Portman’s announcement soon was followed by a flood of senators endorsing this freedom. Over just a two-week period in late March and early April, twelve more senators announced their support, including another Republican, Illinois Senator Mark Kirk. When the dust settled, 54 Senators (52 Democrats and 2 Republicans) were on record as supporting marriage equality. Among the 55 Democratic senators, only three still remain opposed.
Now it’s May, 2013, and the landscape is almost unrecognizable from just a year ago. This month is barely half over, in fact, and already the legislatures of three more states – Rhode Island, Delaware, and Minnesota – have passed marriage equality legislation. Moreover, all five of Rhode Island’s Republican state senators voted for the freedom to marry, the first time the legislative caucus of either of the two major political parties, in any state, unanimously had supported equal marriage rights.
Combined with the three states that recognized the freedom to marry last November, the number of marriage equality states has doubled over the past year, from six to twelve, plus the District of Columbia. And Illinois still could swell these ranks by one more before the end of this month.
Given where we stand now compared to one year ago, then, it’s all but impossible to predict how different things might look a year from now.
What will the state of marriage equality be in May, 2014? Which other states might recognize the freedom to marry by then? Oregon, which is planning to take the issue to the voters in November? Ohio, where the state Democratic Party just announced plans to attempt to repeal the state’s constitutional ban and recognize marriage equality, perhaps this fall? New Jersey, which has until January to override the governor’s veto of a marriage bill already passed by the legislature?
And next month also promises to alter the landscape, for better or for worse, as the Supreme Court issues its rulings in the Prop 8 and DOMA cases.
We can only speculate on which of the myriad possible outcomes will prevail – or whether the Court even will rule on the cases’ merits at all – but they include possibilities that could bring the freedom to marry to California alone, to California and the eight other states that offer civil unions or domestic partnerships, or even to all fifty states, though the latter seems unlikely to most advocates and legal analysts.
Even the most restrictive of these positive outcomes – recognizing the freedom to marry only in California – still would be quite significant. Though it would increase the tally of marriage equality states by only one more, because California is so populous the percentage of Americans living in marriage equality states would nearly double.

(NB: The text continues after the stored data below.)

DFT results

Within PBE linear response, Monte Carlo, RhNiO3 [R-3] (transition: Curie) is found to have a T_C (linear response) of 254 K.
Li15Ga4 [P-1] was studied in PBE, where its net spin moment equals 0.00 Bohr magnetons per atom.
Within r2SCAN, ScCN2Br [Pmma] is found to have a volume of 18.2 Å³ per atom.
Fe2O3 [Cc] was studied in PBE, where its volume equals 15.1 Å³ per atom. In the lab, Fe2O3 (R-3c) shows a volume of 10.09 Å³/atom (diffraction).
Within the learned potential PET-MAD, at its own relaxed structure and not DFT's, NbTi3 [Cmcm] is found to have a volume V after geometry optimisation with a machine-learned force field of 17.54 Å³ per atom, a MLIP formation energy (MLIP-relaxed structures) of 0.059 eV atom⁻¹ and a ML-potential decomposition energy (negative if stable, all structures relaxed with the same potential) of 59 meV atom⁻¹.
WNbTlO6 [Ima2] was studied in r2SCAN, where its formation enthalpy equals -2.37 eV atom⁻¹.
WVBa2O6 [Fm-3m] was studied in HSE06, where its formation enthalpy equals -2.76 eV atom⁻¹.
Au3LiS2 [Pccm] was studied in r2SCAN+rVV10, where its theoretical VBM–CBM gap equals 2.11 eV.
Au2AsS2 [P-1] was studied in HSE06, where its theoretical VBM–CBM gap equals 1.32 eV.
Lu2NbO6H [P-1] was studied in r2SCAN, where its volumetric mass density equals 8.03 g/cm3, its energy above the lowest-energy combination of other phases equals 30 meV atom⁻¹ and its E_coh equals 6.61 eV atom⁻¹.
La2SbAs [R-3m] (compare: mixture) was studied in LDA, where its volume V calculated within the local density approximation (LDA) equals 30.22 Å³ per atom and its LDA-calculated formation enthalpy ΔH_f at 0 K equals -1.385 eV atom⁻¹.
Within HSE06, cubic TiBaO3 [Pm-3m] is found to have a net spin moment of 0.00 Bohr magnetons per atom.
Within r2SCAN+rVV10, La2BaSe4 [I-42d] is found to have a volume of 28.3 Å³ per atom.
Fe4Ti3P8 [P-3m1] was studied in r2SCAN+rVV10, where its maximum local magnetic moment equals 2.23 μ_B, its magnetic polarization J equals 0.32 T, its spin polarization ratio at the Fermi energy (absolute value) equals 13 % and its energy gain of the FM state over the most stable alternative spin configuration equals -28 meV per magnetic atom.
Within r2SCAN, PtRhCo2 [P4/mmm] is found to have a volumetric mass density of 13.23 g/cm3, an energy above the lowest-energy combination of other phases of 20 meV atom⁻¹, an E_coh of 5.22 eV atom⁻¹ and a DOS at E_F of 0.75 per eV per atom.
CaNiSi2O6 [C2/c] was studied in r2SCAN+U, where its bulk modulus equals 124 GPa. Experimentally, it has a bulk modulus of 124 GPa (single crystal, single-crystal X-ray P-V data to 7.76 GPa).
Within r2SCAN, NpAgCsS3 [Cmcm] is found to have a volume of 27.9 Å³ per atom. Measurements on it find a volume of 26.86 Å³/atom (100 K, diffraction).
VSiF6 [P312] was studied in r2SCAN+U, where its volume equals 10.9 Å³ per atom.
PrRbSe2 [R-3m] was studied in r2SCAN+rVV10, where its formation enthalpy equals -2.02 eV atom⁻¹.
Within PBE, Zr2BS [P63/mmc] is found to have a volume of 16.5 Å³ per atom.
Within a learned potential, on a structure that the potential relaxed and DFT didn't, Cr2InCuSe4 [I-4] is found to have a MLIP-relaxed volume (no DFT relaxation) of 23.71 Å³ per atom, a MLFF formation energy E_form of the MLFF-optimised structure without DFT re-optimisation of -0.423 eV atom⁻¹ and a MLP-predicted formation energy with respect to competing phases for a structure relaxed by the MLP only, without DFT of 195 meV atom⁻¹.
orthorhombic LaScO3 [Pnma] was studied in HSE06, where its formation enthalpy equals -3.68 eV atom⁻¹.
Within r2SCAN+rVV10, CrBaSe3 [P63/mmc] is found to have a maximum local magnetic moment of 2.72 μ_B, a magnetic polarization J of 0.00 T, a spin polarization ratio at the Fermi energy (absolute value) of 0.0 % and an energy gain of the FM state over the most stable alternative spin configuration of -22 meV per magnetic atom.
NaTl2ScBr6 [Fm-3m] was studied in r2SCAN+rVV10, where its net spin moment equals 0.00 Bohr magnetons per atom.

Of course, the Supreme Court also could uphold Prop 8, ruling that notwithstanding the equal protection guarantees of the U.S. constitution, a majority may vote to restrict or even revoke a minority’s right to marry. But even this worst-case scenario no longer has the power to threaten or discourage me. It is clear, even to our opponents, that the recognition of the freedom to marry is a foregone conclusion, sooner or later.

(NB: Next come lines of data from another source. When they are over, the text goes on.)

Simulation summary

## hexagonal tantalum niobium carbide Ta$_5$NbC$_6$ (space group P$\bar{6}$, no. 174), at 3 GPa
LDA results
density of states N(E) averaged over approximately E$_F$ ± 0.4 eV: 0.518 states/eV per atom

## monoclinic intermetallic ZrTi$_2$FeNi$_2$ (space group P2$_1$/m, no. 11), +2% biaxial strain in the (001) plane
LDA results
density of states N(E) averaged over approximately E$_F$ ± 0.4 eV: 0.809 states/eV per atom

## trigonal hafnium oxide Hf$_6$O (space group P$\bar{3}$1c, no. 163), +2% biaxial strain in the (0001) plane
PBEsol results
density of states N(E) averaged over approximately E$_F$ ± 0.4 eV: 0.615 states/eV per atom
strain energy per atom: 12.07 meV atom⁻¹
average in-plane stress (tensile positive): 4.992 GPa

## WMo₂ReS₈ (space group Pmm2, #25), -2.4% [010] uniaxial strain
r2SCAN results
density of states N(E) averaged over approximately E$_F$ ± 0.4 eV: 0.231 states/eV per atom

## Sb4NI (space group P3m1)
PBE results
density of states N(E) averaged over approximately E$_F$ ± 0.4 eV: 0.392 states/eV per atom

## monoclinic platinum chromium oxide PtCrO$_2$ (space group C2/m, no. 12), +1.2% uniaxial strain along [001]
LDA results
density of states N(E) averaged over approximately E$_F$ ± 0.4 eV: 0.230 states/eV per atom
maximum atom-resolved spin moment: 2.371 Bohr magnetons

## monoclinic vanadium tantalum niobium oxide V$_2$TaNbO$_8$ (space group C2/m, no. 12)
PBE results
density of states N(E) averaged over approximately E$_F$ ± 0.4 eV: 0.516 states/eV per atom
spin polarisation in the vicinity of the Fermi level: 87.52 %
maximum atom-resolved spin moment: 1.678 Bohr magnetons

## trigonal lead gallium telluride PbGa$_4$Te$_7$ (space group P$\bar{3}$m1, no. 164), -4.5% biaxial strain in the (0001) plane
PBE+D3 results
density of states N(E) averaged over approximately E$_F$ ± 0.4 eV: 0.426 states/eV per atom

## cubic niobium dioxide (NbO$_2$) (space group Pa$\bar{3}$, no. 205)
revPBE results
density of states N(E) averaged over approximately E$_F$ ± 0.4 eV: 0.764 states/eV per atom

## Pt2SSe3 (space group Pm)
PBE+D3(BJ) results
density of states N(E) averaged over approximately E$_F$ ± 0.4 eV: 0.232 states/eV per atom

## tetragonal intermetallic Fe$_2$PtNi$_9$ (space group P4/mmm, no. 123), +3% biaxial strain in the (001) plane
vdW-DF-C09 results
density of states N(E) averaged over approximately E$_F$ ± 0.4 eV: 1.082 states/eV per atom
spin polarisation in the vicinity of the Fermi level: -50.29 %
maximum atom-resolved spin moment: 2.753 Bohr magnetons

## monoclinic Ge$_5$SnSiC$_5$ (space group Pm, no. 6), -0.5% uniaxial strain along [010]
r2SCAN results
density of states N(E) averaged over approximately E$_F$ ± 0.4 eV: 0.125 states/eV per atom

## Hf3NbS8 (space group I-42m)
LDA results
remark: doubtful
density of states N(E) averaged over approximately E$_F$ ± 0.4 eV: 0.347 states/eV per atom

## Hf4SSe5Te2 (space group Pm)
PBE+D3(BJ) results
density of states N(E) averaged over approximately E$_F$ ± 0.4 eV: 0.390 states/eV per atom

## monoclinic PbSi$_3$C$_2$Ge$_2$ (space group Pm, no. 6), +1% uniaxial strain along [001]
PBE results
density of states N(E) averaged over approximately E$_F$ ± 0.4 eV: 0.202 states/eV per atom

## Hf4S2Se3Te3 (space group P3m1), +2% uniaxial strain along [1-100], other dimensions held
PBE+D3(BJ) results
density of states N(E) averaged over approximately E$_F$ ± 0.4 eV: 0.181 states/eV per atom
strain energy per atom: 2.813 meV atom⁻¹
σ (uniaxial, tension positive): 1.911 GPa

## monoclinic titanium iridium oxide TiIr$_3$O$_8$ (space group P2/m, no. 10), +1% uniaxial strain along [001]
LDA results
density of states N(E) averaged over approximately E$_F$ ± 0.4 eV: 0.396 states/eV per atom
strain energy per atom: 0.305 meV atom⁻¹
σ (uniaxial, tension positive): 0.947 GPa

## trigonal intermetallic NbWAl$_{10}$ (space group P312, no. 149)
revTPSS results
remark: doubtful
density of states N(E) averaged over approximately E$_F$ ± 0.4 eV: 0.307 states/eV per atom

## trigonal intermetallic CaCdFe$_5$Zn$_5$ (space group P3m1, no. 156)
WC results
density of states N(E) averaged over approximately E$_F$ ± 0.4 eV: 0.719 states/eV per atom
spin polarisation in the vicinity of the Fermi level: -38.82 %
maximum atom-resolved spin moment: 2.386 Bohr magnetons

## trigonal Si$_2$CGe (space group P3m1, no. 156)
PBE results
density of states N(E) averaged over approximately E$_F$ ± 0.4 eV: 0.224 states/eV per atom

## SbB7N8 (space group Cm)
PBE+D3(BJ) results
remark: doubtful
density of states N(E) averaged over approximately E$_F$ ± 0.4 eV: 0.047 states/eV per atom

## orthorhombic tungsten tantalum oxide WTa$_3$O$_8$ (space group Cmmm, no. 65), +3% biaxial strain in the (001) plane, other dimensions held
PBE results
density of states N(E) averaged over approximately E$_F$ ± 0.4 eV: 0.447 states/eV per atom
strain energy per atom: 37.57 meV atom⁻¹
average in-plane stress (tensile positive): 16.23 GPa

## Zr3Mo3C2N4 (space group P3m1)
PBE results
density of states N(E) averaged over approximately E$_F$ ± 0.4 eV: 0.462 states/eV per atom

## trigonal W$_3$PtS$_2$Se$_6$ (space group P3m1, no. 156)
LDA results
density of states N(E) averaged over approximately E$_F$ ± 0.4 eV: 0.234 states/eV per atom

## HfZr5N6 (space group P-6m2)
optB88-vdW results
density of states N(E) averaged over approximately E$_F$ ± 0.4 eV: 0.276 states/eV per atom

## trigonal intermetallic CuCo$_6$Ni$_5$ (space group P3m1, no. 156)
PBE results
density of states N(E) averaged over approximately E$_F$ ± 0.4 eV: 1.089 states/eV per atom
spin polarisation in the vicinity of the Fermi level: -61.46 %
maximum atom-resolved spin moment: 1.723 Bohr magnetons

## trigonal Nb$_4$SSe$_7$ (space group P3m1, no. 156)
PBE+D3(BJ) results
remark: doubtful
density of states N(E) averaged over approximately E$_F$ ± 0.4 eV: 0.695 states/eV per atom

## trigonal titanium zirconium niobium nitride Ti$_3$ZrNb$_2$N$_6$ (space group P3m1, no. 156), at 8 GPa
r2SCAN results
density of states N(E) averaged over approximately E$_F$ ± 0.4 eV: 0.406 states/eV per atom

## hexagonal indium (In) (space group P6/mmm, no. 191)
PBEsol results
density of states N(E) averaged over approximately E$_F$ ± 0.4 eV: 0.541 states/eV per atom
highest Gamma-point phonon wavenumber of the calculated cell: 122.3 cm⁻¹

## monoclinic ruthenium gold aluminum boride Ru$_3$AuAlB$_7$ (space group Pm, no. 6), +2% biaxial strain in the (001) plane
PBEsol results
density of states N(E) averaged over approximately E$_F$ ± 0.4 eV: 0.297 states/eV per atom
average in-plane stress (tensile positive): 6.837 GPa

## monoclinic ruthenium cobalt nickel silicide RuCo$_2$NiSi$_8$ (space group C2/m, no. 12), +2% biaxial strain in the (100) plane, other dimensions held
PBEsol results
density of states N(E) averaged over approximately E$_F$ ± 0.4 eV: 0.394 states/eV per atom
strain energy per atom: 12.90 meV atom⁻¹
average in-plane stress (tensile positive): 7.571 GPa

## trigonal Si$_6$O (space group P$\bar{3}$1c, no. 163)
WC results
density of states N(E) averaged over approximately E$_F$ ± 0.4 eV: 0.343 states/eV per atom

At its best, the Court could read the same tea leaves and affirm once and for all that the U.S. constitution protects the freedom to marry for all Americans, right now, and regardless of where they live, just as it did in 1967 for interracial couples. But even at its worst, while the Court could slow the pace of freedom a little, it can neither stop nor reverse it. That horse already has left the barn. And it’s pulling a white wedding carriage all the way down to City Hall.